The Care Quality Commission told Allied Healthcare it had failed to provide the assurance of its financial security which it claimed in a letter sent to councils.

It followed a warning this week that the company, one of the biggest providers of care services in the UK, is likely to go bust at the end of this month because it has not lined up a new lender to support its business.

The company today declined to comment on whether it had signed a deal for continued financing, citing commercial confidentiality, but said its current lender had expressed 'willingness' to continue providing a service until January.

Newly-appointed Allied Healthcare chief executive Narinder Singh wrote to councils which contract the company to provide care services on Tuesday saying he was 'surprised and disappointed' by the CQC's intervention which was 'premature and unwarranted'.

He told the councils he wanted 'to reassure you in absolute terms that we remain able to deliver safe continuity of care across our operations'.

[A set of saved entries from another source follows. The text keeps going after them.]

Computed values

| crystal | space group | functional | result |
|---|---|---|---|
| Sc6Au2ON | Fm-3m | r2SCAN | total DOS at the Fermi energy calculated with SOC 0.84 per eV per atom |
| Y2IrCu | P21/m | r2SCAN | total DOS at the Fermi energy calculated with SOC 0.76 per eV per atom; cohesive energy including spin-orbit coupling 5.24 eV/atom |
| Sr6Au2N | P21/c | r2SCAN | total DOS at the Fermi energy calculated with SOC 0.56 per eV per atom |
| PdPtCuIn | Pmmm | r2SCAN | total DOS at the Fermi energy calculated with SOC 0.22 per eV per atom |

Mr Singh said talks were proceeding with potential lenders and an offer of financing was 'on the table'.

He accused the CQC of ignoring his reassurance 'in spite of the robust evidence we have provided'.

However, a letter seen by LocalGov from CQC chief inspector of adult care Andrea Sutcliffe responding to Mr Singh says if he had provided the assurances he claimed it would not have been necessary to issue the 'Section 6' warning over the company's future.

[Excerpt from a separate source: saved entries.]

* Ga2Al3P3As2 (#44), (100) facet, 5.9 Å thick film: PW91 calculated smallest direct gap 0.694 eV
* Lu2Si3N4O3 (#113), (100) facet, 3.8 Å thick film: PBEsol calculated smallest direct gap 2.499 eV
* Hg2SeTe (#26), (110) facet, 7.8 Å thick film: HSEsol calculated smallest direct gap 1.220 eV
* matlockite-type SrFBr (P4/nmm), (100) surface, 8.4 Å film: HSE06@PBE calculated smallest direct gap 5.449 eV
* Hf3SiO8 (#65), (100) facet, 9.9 Å thick film: PBEsol calculated smallest direct gap 1.841 eV
* InGaO3 (#148), (0001) facet, 18.8 Å thick film: PBE calculated smallest direct gap 1.786 eV; vs experiment: bulk InGaO3 (β-Ga2O3 type, C2/m): band gap = 3.3 eV (approximate)
* boron nitride (#187), free-standing 2D crystal, 3-layer-thick film: HSE06@PBE calculated smallest direct gap 5.927 eV; vs experiment: BN (hexagonal (layered), P63/mmc): smallest direct gap = 6.42 eV (film, 300 K, photocurrent excitation spectroscopy)
* tetragonal zircon bismuth vanadate (#141): BLYP calculated smallest direct gap 2.735 eV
Q: What does DFT (r2SCAN) give for Ti₈AlGe₂ (space group C2/m)?
A: The closest Ti–Ge contact distance is 2.63 Å, the nearest-neighbour spacing d(Ti–Ti) is 2.69 Å and the closest Ti–Al contact distance is 2.73 Å.

Q: What does r2SCAN+rVV10 give for Sr₆Rh₂NI₃ (space group C2/m)?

She said the company had failed to meet several deadlines for providing information on new lending facilities after the end of November.

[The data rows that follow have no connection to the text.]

We ran B3LYP on chalcopyrite AlCuSe2 and found that its lattice constant a is 5.725 Å and its lattice constant c is 11.184 Å. Experimentally, it has a = 5.617, c = 10.92 Å (chalcopyrite, 298 K).
When orthorhombic ZrCuRbSe3 (No. 63) is calculated with DFT (PBEsol), the lattice constant a is 3.853 Å, the lattice constant b is 15.181 Å and the lattice constant c is 10.080 Å. In the lab, it shows a = 3.895 Å (single crystal, 293 K, single-crystal X-ray diffraction, on the paper's own axes).
When tetragonal ZnF2 is calculated with rVV10, the lattice constant a is 4.766 Å and the lattice constant c is 3.189 Å. Measurements on it find a = 4.703, c = 3.134 Å (296 K).
We ran optB88-vdW on orthorhombic Rb4GeP4Se12 (No. 29) and found that its lattice constant a is 14.214 Å, its lattice constant b is 7.271 Å and its lattice constant c is 24.440 Å. When Rb4GeP4Se12 (Pca21) is measured, a = 14.188, b = 7.357, c = 24.291 Å (293 K, diffraction, on the paper's own axes).
When tetragonal AgTlTe2 (No. 119) is calculated with DFT (PBE), the lattice constant a is 3.570 Å and the lattice constant c is 18.983 Å. When it is measured, a = 3.92, c = 15.22 Å (diffraction).
We ran DFT (PBE) on Nd3Te4 (I-43d) and found that its lattice constant a is 9.544 Å. In experiments on it, a = 9.43 Å (Th3P4 type).
When cotunnite-type PbBr2 (Pnma) is calculated with r²SCAN+D3, the lattice constant a is 8.043 Å, the lattice constant b is 4.728 Å and the lattice constant c is 9.631 Å. As measured, it has a = 8.059, b = 4.732, c = 9.54 Å (diffraction, on the paper's own axes).
We ran RPBE on ThO2 (Fm-3m) and found that its lattice constant a is 5.650 Å. In experiments on it, a = 5.595 Å (fcc).
We ran revPBE+D3 on tetragonal AuLaSb2 (No. 129) and found that its lattice constant a is 4.408 Å and its lattice constant c is 10.215 Å. When it is measured, a = 4.436, c = 10.432 Å (diffraction).
When V (Im-3m) is calculated with PBE+D3, the lattice constant a is 2.951 Å. When V (Im-3m) is measured, a = 3.027 Å (polycrystal, grazing-incidence X-ray diffraction).
When orthorhombic NiCeC2 (No. 38) is calculated with vdW-DF2, the lattice constant a is 3.975 Å, the lattice constant b is 4.628 Å and the lattice constant c is 6.302 Å. Experiment gives it a = 3.876, b = 4.548, c = 6.161 Å (orthorhombic NiCeC2 type, 300 K, neutron powder diffraction, on the paper's own axes).
When Li3N (P6/mmm) is calculated with DFT (PBEsol), the lattice constant a is 3.607 Å and the lattice constant c is 3.844 Å. Measurements on it find a = 3.648, c = 3.875 Å (α).
We ran r²SCAN+D4 on B31 NiSi and found that its lattice constant a is 5.088 Å, its lattice constant b is 3.344 Å and its lattice constant c is 5.534 Å. Measurements on it find a = 5.18, b = 3.34, c = 5.62 Å (diffraction, on the paper's own axes).
When hexagonal RbScSe2O6 (No. 186) is calculated with vdW-DF3-opt2, the lattice constant a is 5.652 Å and the lattice constant c is 11.782 Å. When it is measured, a = 5.593, c = 12.233 Å (298 K, diffraction).
When orthorhombic Ga2SrS4 (No. 70) is calculated with DFT (PBEsol), the lattice constant a is 12.143 Å, the lattice constant b is 20.375 Å and the lattice constant c is 20.751 Å. As measured, it has a = 12.222, b = 20.501, c = 20.843 Å (orthorhombic layered, single crystal, 293 K, Fddd setting, single-crystal XRD, on the paper's own axes).
We ran PBE0 on orthorhombic YF3 and found that its lattice constant a is 6.257 Å, its lattice constant b is 6.872 Å and its lattice constant c is 4.558 Å. Experimentally, it has a = 6.367, b = 6.858, c = 4.393 Å (orthorhombic beta-YF3 type, 293 K, Pnma setting, X-ray diffraction, on the paper's own axes).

The company was already 'significantly adrift' on the key performance indicators for the number of hours of care it was paid to provide and this was getting worse.

It had only a 'very limited track record' of winning new tenders following a debt restructuring deal struck earlier this year and had not been able to confirm an agreement with a new lender.

Ms Sutcliffe said it was not 'ordinary' as claimed to take refinancing of lending facilities to expiry date and pointed out that having an offer of financing 'on the table' was not binding.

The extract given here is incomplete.